Determinantal Point Process as an alternative to NMS
Samik Some, Mithun Das Gupta, Vinay P. Namboodiri
TL;DR
The paper presents a determinantal point process (DPP) based replacement for the first NMS step after the Region Proposal Network in object detection. By constructing an L-ensemble $\mathbf{L}=\alpha [e^{\mathbf{s}} e^{\mathbf{s}^T}] \odot \mathrm{IoU}$ from RPN scores $\mathbf{s}$ and pairwise overlaps $\mathrm{IoU}$, it maximizes $\log\det \mathbf{L}_Y$ via a greedy, submodular optimization to select a diverse subset of proposals. Experiments on MS-COCO and PASCAL VOC show that the DPP-based method achieves competitive or improved AP metrics compared to GreedyNMS and other baselines, with notable gains in IoU-aware recall and in crowded scenes.

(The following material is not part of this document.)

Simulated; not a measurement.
{"formula": "SrGe2S5", "space_group": "Fd-3m", "property": "orbital make-up of the electronic states", "method": {"name": "r²SCAN+rVV10, with Löwdin's projections of the states", "program": "our DFT code", "known_error": "In our tests on 61 crystals, our DFT code and VASP agreed within 0.05 eV on a centre and 1 point on a share nine times in ten, but another choice of orbitals often changes a share by 10 to 60% of itself, and typically moves a centre by 0.1 eV, or by 0.3 for an early metal's d and 0.7 for a metal's p."}, "notes": ["Our DFT code projects the states on free atoms' orbitals, made orthogonal by Löwdin's method, and our own script averages over energy, so counts and shares are approximate.", "A shell's centre is the mean energy of the middle 80% of its filled states, over all its element's atoms, and its marks are the means around their 10% and 90% points. Its count includes its share of the bonds, so a formally empty shell has one too.", "Energies are from the valence-band top, and states are counted down to −17 eV. A shell may have gaps between its marks, so its centre is a mean and needn't be a level. Weight in a distant band can pull a mark far out, and the centre too.", "The shares of the highest filled and the lowest empty state are means over any states that are degenerate with them. Those within 0.3 eV can differ, since a flatter band nearby can outweigh that state.", "The rest of the states lies in shells that aren't named, such as most elements' outer s, or in no orbital, as between the atoms. Most metals' empty p shells aren't projected on, so their neighbours' counts and shares take in part of that weight.", "The empty d shell of Sr is projected on for the shares, and not for the counts.", "The d shell of Sr is wide enough to take in part of the neighbours' states, so its weight in the filled states can be too high.", "The remaining notes are on the crystal's structure and ground state.", "The gap in r²SCAN+rVV10 is typically 20 to 30% too narrow, by our tests."], "values": {"filled_shells": {"Ge 4s": {"electrons_per_atom": 1.2, "centre_eV": -10.05, "lower_mark_eV": -14.4, "upper_mark_eV": -6.0}, "Ge 4p": {"electrons_per_atom": 2.2, "centre_eV": null, "lower_mark_eV": null, "upper_mark_eV": -2.2}, "S 3p": {"electrons_per_atom": 4.7, "centre_eV": -2.02, "lower_mark_eV": -5.4, "upper_mark_eV": -0.5}}, "shares_within_0.3_eV_of_the_valence_band_top_percent": {"S 3p": 97, "Sr 4d": 1, "Ge 4p": 1, "the rest": 2}, "shares_within_0.3_eV_of_the_conduction_band_bottom_percent": {"S 3p": 38, "Ge 4s": 28, "Sr 4d": 15, "Ge 4p": 4, "the rest": 16}, "shares_of_the_highest_filled_state_percent": {"S 3p": 98, "the rest": 1}, "shares_of_the_lowest_empty_state_percent": {"S 3p": 36, "Ge 4s": 29, "Sr 4d": 14, "Ge 4p": 5, "the rest": 16}}, "structure": {"origin_choice": 2, "cell": {"a": 14.666}, "sites": [["Sr", "16c", 0, 0, 0], ["Ge", "32e", 0.2903, 0.2903, 0.2903], ["S", "32e", 0.2059, 0.2059, 0.2059], ["S", "48f", 0.4472, 0.125, 0.125]], "relaxed_in": "r²SCAN+rVV10", "starting_structure": "a guess, made by putting other elements into another crystal's structure, and relaxing or resizing it with learned potentials"}, "ground_state": {"method": "r²SCAN+rVV10", "program": "our DFT code", "energy_above_hull_meV_per_atom": 3, "magnetic_order": "none"}, "notes_on_the_results": {"notes": ["Part of Ge 4p lies far down, among the s bands, which pull its lower mark down to −12.8 eV, and can pull its centre too, which comes out at −6.21 eV, so neither is given as a value."]}, "run_times": {"this_property": ["Our DFT code, r²SCAN+rVV10 single point with density of states, 2 runs (32 atoms, 3×3×3 k-mesh, 7×7×7 k-mesh for the density of states): 39 to 42 s each on 16 vCPUs (AMD EPYC).", "Of these, the runs added for the analysis of the shells (methods run: r²SCAN+rVV10) used 10 vCPU-minutes.", "Of these, the runs added for the analysis of the band edges (methods run: r²SCAN+rVV10) used 11 vCPU-minutes.", "A calculation may also rest on runs that weren't added for it."]}}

The approach preserves the post-processing nature of NMS, requires no additional training, and can be plugged into existing pipelines with modest changes, offering a practical route to more diverse and accurate detections. $\log\det$ objectives and the PSD property of $\mathbf{L}$ underpin the theoretical guarantees and stable behavior of the selection process.
Abstract
We present a determinantal point process (DPP) inspired alternative to non-maximum suppression (NMS) which has become an integral step in all state-of-the-art object detection frameworks. DPPs have been shown to encourage diversity in subset selection problems. We pose NMS as a subset selection problem and posit that directly incorporating DPP like framework can improve the overall performance of the object detection system. We propose an optimization problem which takes the same inputs as NMS, but introduces a novel sub-modularity based diverse subset selection functional. Our results strongly indicate that the modifications proposed in this paper can provide consistent improvements to state-of-the-art object detection pipelines.